The Barnes and Noble edition I read did not include an introduction, so my experience was simply with the stories themselves. Despite the repetition of stories, I highly enjoyed reading the collection, especially as I took them slowly, reading a few stories (up to 20 or 30 pages) a day, mostly in the evening before bed. True “bedtime stories.”

But these stories probably aren’t for children, unless the children are pretty thick-skinned. (Note that I classify it, on this site, as Fiction, not Children’s Literature.) Grimm’s stories had blatant morals (such as how laziness leads to your death and wicked stepmothers who abuse children must, in the end, meet their horrendous end) and gruesome violence (such as stepmothers who decapitate stepchildren, girls so desperate to get a man they cut off their toes, and travelers who blind starving fellow travelers as payment for food).

Nevertheless, I still enjoyed the retreat into a world in which the animals one meets on the path are really princes in disguise, in which the dead come back to life, and in which magical fairies and witches regularly rescue those who really are deserving of assistance.

I don’t want to live in the world of the Brother’s Grimm. The violence and retribution is horrendous. Yet, the fairy aspects of the tales made some of them magical, and I look forward to visiting other fairy tales in the future – including Charles Perrault and Hans Christian Andersen.

Have you read Grimm? What was your verdict: Violent or Magical? I, personally, am torn between the two.

Other Reviews:

If you have reviewed any length collection of the fairy tales by the brothers Grimm, leave a link in the comments and I’ll add it here.

Reviewed on March 3, 2009

About the author 

Rebecca Reid

Rebecca Reid is a homeschooling, stay-at-home mother seeking to make the journey of life-long learning fun by reading lots of good books. Rebecca Reads provides reviews of children's literature she has enjoyed with her children; nonfiction that enhances understanding of educational philosophies, history and more; and classical literature that Rebecca enjoys reading.
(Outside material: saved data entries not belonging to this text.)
Relaxed surfaces of NaTaTe2 (P21/m)

Miller indices refer to the conventional cell with roughly a = 6.8 Å, b = 3.8 Å, c = 8.2 Å, beta = 106.0°. A slab's termination, or an adsorbate's site, needn't be the most stable one. Unless it was free, the lattice is the bulk crystal's, which may come from another functional.

A (001) slab (4 Na, 4 Ta and 8 Te atoms), relaxed in r2SCAN+rVV10:
16
Lattice="3.7634 0 0 0 6.6483 0 0 0 30.5881" pbc="T T F"
Na 2.823 4.634 7.793
Te 2.823 0.651 9.229
Te 0.941 3.835 9.931
Ta 0.941 1.19 11.225
Ta 2.823 5.482 11.36
Te 2.823 2.792 12.755
Te 0.941 6.062 13.346
Na 0.941 3.589 15.182
Na 2.823 0.792 15.406
Te 2.823 4.967 17.242
Te 0.941 1.589 17.833
Ta 0.941 5.548 19.228
Ta 2.823 3.191 19.363
Te 2.823 0.546 20.657
Te 0.941 3.73 21.359
Na 0.941 6.396 22.795

A (10-2) slab (6 Na, 6 Ta and 12 Te atoms), relaxed in r2SCAN+rVV10 with the first 10 atoms held:
24
Lattice="3.7634 0 0 0 13.6047 0 0 0 26.6741" pbc="T T F"
Te 0.941 10.314 11.342
Te 2.823 3.551 11.44
Na 0.941 5.873 12.305
Ta 2.823 11.97 12.582
Te 0.941 0.544 12.874
Te 2.823 7.931 13.8
Ta 0.941 10.109 14.092
Na 2.823 2.602 14.369
Te 0.941 4.924 15.234
Te 2.823 11.766 15.332
Te 0.941 2.34 7.321
Na 0.941 12.942 7.653
Te 0.941 5.937 8.739
Ta 2.823 3.792 8.769
Te 2.823 13.344 9.935
Ta 0.941 1.917 10.161
Na 2.823 8.028 10.17
Na 0.941 0.447 16.504
Ta 2.823 6.558 16.513
Te 0.941 8.736 16.739
Te 2.823 2.538 17.935
Ta 0.941 4.683 17.905
Na 2.823 9.137 19.021
Te 2.823 6.134 19.353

  • I am always so glad I have you to review books!! You have read so many that I have thought about reading and it is great to have an idea about a book before I read it. This was one that I have always wanted to read. Now I know to check out the edition I get first!

  • I’d definitely say that the Brothers Grimm can be shocking these days. But I have a dark thirst for violence with my magic, so Grimm it is.

  • My nine year old daughter was just telling me the other day about a version of Cinderella that her friend had told her about. She said something about the stepsisters cutting off their toes and heels to fit their feet in the slipper. She was pretty confused by it because she thought that Disney’s Cinderella was the “real” version and that Walt Disney had made up the story of Cinderella. I tried to explain to her about the Grimm brothers and she just thought it was weird that fairy tales could be violent. I haven’t read any of the real Grimm fairy tales but I’ve heard they’re gruesome. I am curious though and I may try to read them someday.

  • Oh, I love Grimm, and I think the gore is all a part of the charm. Normally I detest anything gothic or macabre, but fairytales are the one exception.

    Have you read Angela Carter’s collection? The stories are similarly ‘dark’, but are wonderful to read, and more lyrical than the original folk stories 😀

  • ak, I got the leather-bound edition years ago — I love how it looks and I didn’t mind the repetition, but yes, having an intro and information about the translation would have been nice!
    Julia, shocking yes! But entertaining all the same. Sounds like you enjoyed these!
    Kim, at first they were shockingly gruesome, but then I came to expect the gore. Definitely keep the Disney version for the kids, though, I’d say!
    tuesday, yes, there was a bit of charm behind the gore. I also dislike “gothic” and “macabre” but you’re right that these worked OK. Haven’t heard of Angela Carter’s collection. But now I’m on a fairy tale kick, so I will look it up!